The Binding of Isaak begins with an inner calling, in which God speaks to Abraham, "Abraham," and Abraham replies, "Here am I." (1) Taken at face value, it seems strange that God would be calling out for Abraham, as if the Omniscient Creator would not be able to find him independently. Yet, more profoundly, God's calling may be seen as the first step of inward spiritual journey, as a sort of self-evaluation. God's calling is the inward call to attention which asks, 'Where are you in your inner development; where are you in relation to God?' It is only after this self-evaluation that Abraham becomes open to knowing what must be undertaken. It is then that God tells him to "Take now [his] son, [his] only son, whom [he loves], Isaak, and go too the land of Moriah, and offer [Isaak] there as a burnt offering on one of the mountains of which [He] will tell him." () What is really being asked of Abraham? What does Isaak represent? Essentially, one's child is an outward manifestation of one's self; it is a being which a parent has created out of his or her own self, with God's help. In this way, a parent's child is a representation of his innocence, his goodness, and of everything that he holds dear and sacred. Thus, asking Abraham to sacrifice Isaak, a child for whom he waited most of his life to be born, is like asking Abraham to sacrifice his own innocence, his own creation and his own self.


Abraham must serve a higher call to journey, without truly knowing where he is going, how long it will take, why he is going and what of himself will be sacrificed. Yet Abraham follows this mysterious inner calling unquestionably, humbly carrying out


God's request. Abraham leaves his home, takes his son, and begins a journey that is simultaneously physically demanding and replete with inner strife. Slowly, Abraham's path is revealed to him. "On the third day," as it is written, "Abraham lifted his eyes, and saw the place a far off." (4) Abraham is a servant to the call of God; it is his humility that allows him to follow. Indeed, Abraham's humility leads him to the point of binding "Isaak his son" and "[stretching] forth his hand, and [taking] the knife to slay his son." ( -10) Abraham has completely let go of himself, of what he loves and treasures. This is the moment of utter egolessness, and it is at this moment that revelation becomes possible. Again comes the call, this time from the mouth of an angel, saying, "Abraham, Abraham." Again, Abraham must find himself, must evaluate where he has been, and see where he is in this moment of sacrifice. "Here am I," he responds, devoted and earnest. (11)


Thus it is proclaimed that God has witnessed Abraham's selflessness, and knows his devotion; God wishes Abraham to "lay not a hand upon [Isaak], neither do…anything to him." (1) With that, Abraham "[lifts] his eyes" and sees the gift God has left him, "a ram caught in the thicket by his horns." (1) Abraham follows by sacrificing the ram, and by naming the place "Adonaijireh," meaning "In the mount where the Lord is seen." (14) Interestingly, the Aramaic word Adonaijireh may also be translated as, "The Lord seeth", or, "On the mount of the Lord there is vision." God both sees and is seen. Abraham has experienced an expansion of vision He has witnessed God and God has witnessed him; Abraham has seen with God's eyes.

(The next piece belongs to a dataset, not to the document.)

0.0, 0.4388], ["C", 0.1667, 0.3333, 0.4388], ["C", 0.3333, 0.6667, 0.4388], ["C", 0.3333, 0.1667, 0.4388], ["C", 0.5, 0.5, 0.4388], ["C", 0.6667, 0.8333, 0.4388], ["C", 0.5, 1.0, 0.4388], ["C", 0.6667, 0.3333, 0.4388], ["C", 0.8333, 0.6667, 0.4388], ["C", 0.8333, 0.1667, 0.4388], ["Si", 1.0, 0.5, 0.3956], ["Si", 0.1667, 0.8333, 0.3956], ["Si", 0.0, 0.0, 0.3956], ["Si", 0.1667, 0.3333, 0.3956], ["Si", 0.3333, 0.6667, 0.3956], ["Si", 0.3333, 0.1667, 0.3956], ["Si", 0.5, 0.5, 0.3956], ["Si", 0.6667, 0.8333, 0.3956], ["Si", 0.5, 1.0, 0.3956], ["Si", 0.6667, 0.3333, 0.3956], ["Si", 0.8333, 0.6667, 0.3956], ["Si", 0.8333, 0.1667, 0.3956], ["C", 0.1667, 0.6667, 0.3812], ["C", 0.3333, 0.0, 0.3812], ["C", 0.1667, 0.1667, 0.3812], ["C", 0.3333, 0.5, 0.3812], ["C", 0.5, 0.8333, 0.3812], ["C", 0.5, 0.3333, 0.3812], ["C", 0.6667, 0.6667, 0.3812], ["C", 0.8333, 0.0, 0.3812], ["C", 0.6667, 0.1667, 0.3812], ["C", 0.8333, 0.5, 0.3812], ["C", 0.0, 0.8333, 0.3812], ["C", 0.0, 0.3333, 0.3812], ["H", 0.1667, 0.6667, 0.3568], ["H", 0.3333, 0.0, 0.3568], ["H", 0.1667, 0.1667, 0.3568], ["H", 0.3333, 0.5, 0.3568], ["H", 0.5, 0.8333, 0.3568], ["H", 0.5, 0.3333, 0.3568], ["H", 0.6667, 0.6667, 0.3568], ["H", 0.8333, 0.0, 0.3568], ["H", 0.6667, 0.1667, 0.3568], ["H", 0.8333, 0.5, 0.3568], ["H", 0.0, 0.8333, 0.3568], ["H", 0.0, 0.3333, 0.3568], ["Si", 0.003, 0.5008, 0.9991], ["Si", 0.1647, 0.8318, 0.0002], ["Si", 0.0027, 0.0037, 0.0001], ["Si", 0.169, 0.3367, 0.9999], ["Si", 0.3328, 0.6652, 0.0001], ["Si", 0.3364, 0.165, 0.0008], ["Si", 0.4992, 0.4974, 0.0001], ["Si", 0.6667, 0.8298, 0.9999], ["Si", 0.5025, 0.9981, 0.9993], ["Si", 0.6647, 0.3297, 0.9998], ["Si", 0.8355, 0.6686, 0.0021], ["Si", 0.8347, 0.1642, 0.9993], ["C", 0.1671, 0.6667, 0.0144], ["C", 0.3347, 0.9973, 0.014], ["C", 0.1703, 0.1694, 0.0139], ["C", 0.3342, 0.5002, 0.0145], ["C", 0.5006, 0.8318, 0.0137], ["C", 0.5004, 0.3319, 0.0147], ["C", 0.6666, 0.665, 0.0149], ["C", 0.8337, 0.9984, 0.014], ["C", 0.6688, 0.1652, 0.0138], ["C", 0.834, 0.4983, 0.0134], ["C", 0.0015, 0.8366, 0.015], ["C", 0.9999, 0.3326, 0.0136], ["Si", 0.1667, 0.6666, 0.0573], ["Si", 0.3337, 0.9991, 0.0573], ["Si", 0.1675, 0.1674, 0.0573], ["Si", 0.3333, 0.4998, 0.0574], ["Si", 0.4999, 0.833, 0.0571], ["Si", 0.4999, 0.333, 0.0575], ["Si", 0.6664, 0.6664, 0.0576], ["Si", 0.8333, 0.9995, 0.0572], ["Si", 0.6672, 0.1663, 0.0571], ["Si", 0.8333, 0.499, 0.0571], ["Si", 0.0003, 0.8344, 0.0577], ["Si", 0.9996, 0.3332, 0.0571], ["C", 0.1667, 0.5, 0.0717], ["C", 0.3333, 0.8333, 0.0717], ["C", 0.1667, 1.0, 0.0717], ["C", 0.3333, 0.3333, 0.0717], ["C", 0.5, 0.6667, 0.0717], ["C", 0.5, 0.1667, 0.0717], ["C", 0.6667, 0.5, 0.0717], ["C", 0.8333, 0.8333, 0.0717], ["C", 0.6667, 1.0, 0.0717], 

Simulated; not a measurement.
{"formula": "Cd(OH)F", "space_group": "P2_12_12_1", "property": "relaxed structure and formation energy", "method": {"name": "r²SCAN", "program": "dft", "known_error": "On oxides and halides in our tests, it missed measured formation enthalpies by 0.07 eV per atom and volumes by 1% on average. Its competing phases and elements may have used any of our builds. Put on one zero, their energies agreed within 0.13 meV per atom in nine of ten, but about one magnetic run in fifty ended in another state."}, "notes": ["A learned potential took the relaxation's first steps, and DFT finished it. No distortion of lower symmetry was looked for, except any that an order of spins or orbitals brings, so the crystal may be unstable against one.", "The hull is built from a list of measured and predicted phases of these elements, in the same method. Most of those were relaxed by a learned potential and then loosely by DFT, which in a few left the potential's cell as it was.", "The formation energy leaves out zero-point energy, which matters with so much hydrogen.", "The formation energy is relative to hcp Cd, O₂ molecules, H₂ molecules and F₂ molecules.", "The gap in r²SCAN is typically 20 to 30% too narrow, by our tests."], "structure": {"cell": {"a": 4.815, "b": 5.556, "c": 6.855}, "sites": [["Cd", "4a", 0.2352, 0.0148, 0.1259], ["O", "4a", 0.0108, 0.3751, 0.1217], ["H", "4a", 0.1717, 0.4823, 0.1179], ["F", "4a", 0.0263, 0.3474, 0.6256]], "relaxed_in": "r²SCAN", "before_relaxation": {"source": "a calculated one from the Open Quantum Materials Database", "space_group": "P2_12_12_1", "cell": {"a": 4.752, "b": 5.578, "c": 6.794}, "sites": [["Cd", "4a", 0.2346, 0.0173, 0.1265], ["O", "4a", 0.0133, 0.3769, 0.1216], ["H", "4a", 0.1793, 0.4853, 0.1182], ["F", "4a", 0.039, 0.3519, 0.6246]]}}, "values": {"formation_energy_eV_per_atom": -1.697, "energy_above_hull_meV_per_atom": 0, "cohesive_energy_eV_per_atom": 3.48, "band_gap_eV": 2.6, "gap_is_direct": false, "least_direct_gap_eV": 2.66, "density_g_per_cm3": 5.38, "volume_Å3_per_atom": 11.46, "magnetic_order": "none", "dimensions_of_bonding": 3, "is_polar": false, "nearest_neighbours_Å": {"O–H": 0.98, "H–F": 1.74, "Cd–O": 2.24}, "neighbours": {"Cd": "3 O (2 at 2.24 and 1 at 2.28 Å) and 3 F (1 at 2.32, 1 at 2.33 and 1 at 2.34 Å) [CdO₃F₃ octahedron, angles 82 to 98°]", "O": "1 H at 0.98 Å and 3 Cd (2 at 2.24 and 1 at 2.28 Å)", "H": "1 O at 0.98 Å, facing 1 F at 1.74 Å (O–H···F 174°)", "F": "1 H at 1.74 Å (bonded to another atom) and 3 Cd (1 at 2.32, 1 at 2.33 and 1 at 2.34 Å)"}, "shortest_distances_of_other_pairs_Å": {"Cd–Cd": 3.43}, "lowest_mixture_of_other_formulas": [{"formula": "Cd(OH)2", "space_group": "Cm", "share_of_atoms": 0.625, "formation_energy_eV_per_atom": -1.159, "structure_is_from": "the Materials Project"}, {"formula": "CdF2", "space_group": "Fm-3m", "share_of_atoms": 0.375, "formation_energy_eV_per_atom": -2.495, "structure_is_from": "the Materials Project"}], "energy_above_that_mixture_meV_per_atom": -37}, "notes_on_the_results": {"notes": ["Through its 3 O and 3 F, Cd shares edges with 2 Cd, and corners with 8 Cd (Cd–O/F–Cd 122 to 128°).", "Another structure of this formula, one from the Materials Project in space group Pmn2_1, lies 9 meV per atom above the crystal.", "The relaxed crystal is itself among the listed phases, one from OQMD.", "No moments survive from a start with parallel spins.", "The band gap is indirect, from a point near k = (0.43, 0, 0) to Γ. The least direct gap lies at Γ. Here k is in the reciprocal axes of the conventional cell."]}, "run_times": {"relaxation_and_ground_state": ["The learned potential PET-MAD, first guess at the structure, which DFT may not use (16 atoms): 14 s on 4 vCPUs (AMD EPYC).", "r²SCAN single point, 2 runs (16 atoms): 20 s (48 k-points, spin-polarised) and 28 s (200 k-points) on 4 vCPUs (Intel Xeon).", "r²SCAN relaxation (16 atoms, 48 k-points, 6 steps): 22 s on 4 vCPUs (Intel Xeon).", "r²SCAN single point with band energies (16 atoms, 48 k-points, bands at 91 k-points): 12 s on 16 vCPUs (Intel Xeon).", "r²SCAN single point with band energies, 2 runs (16 atoms, 48 k-points): 12 s (bands at 6 k-points) and 15 s (bands at 27 k-points) on 4 vCPUs (Intel Xeon).", "Together these used 11 vCPU-minutes."]}}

Understood as the archetypal spiritual journey, the message of the Binding of Isaak becomes clearer and more relevant. That is, it is only when one lets go of one's ego and of everything that one treasures in order that one might follow a greater calling that true, divine revelation becomes possible. Furthermore, the more one sees, the more one's seeing is multiplied. Once Abraham has tasted God's vision, his reward is the multiplication of his "seed as the stars of the heaven, and as the sand which is upon the sea-shore." (17) What he has been willing to sacrifice comes back to him multiplied; he will have many descendants, and these descendants will be a reflection of both God's vision in heaven ("the stars") and of human capabilities on earth ("the sand"). Abraham's seed will also "possess the gate of his enemies," just as internal insight or meditation allows a person to "multiply" his capacity to see and to master his mind from succumbing to mental defilements or negativities which are the internal "enemies". (17)


Abraham's journey is not a story of a man's blind faith to a God we cannot know. Rather, it is the story of inward spiritual struggle and renunciation which leads a person to vision and to a multiplication of vision which is God's sight. It is a taste of the universe. It is Abraham's awakening.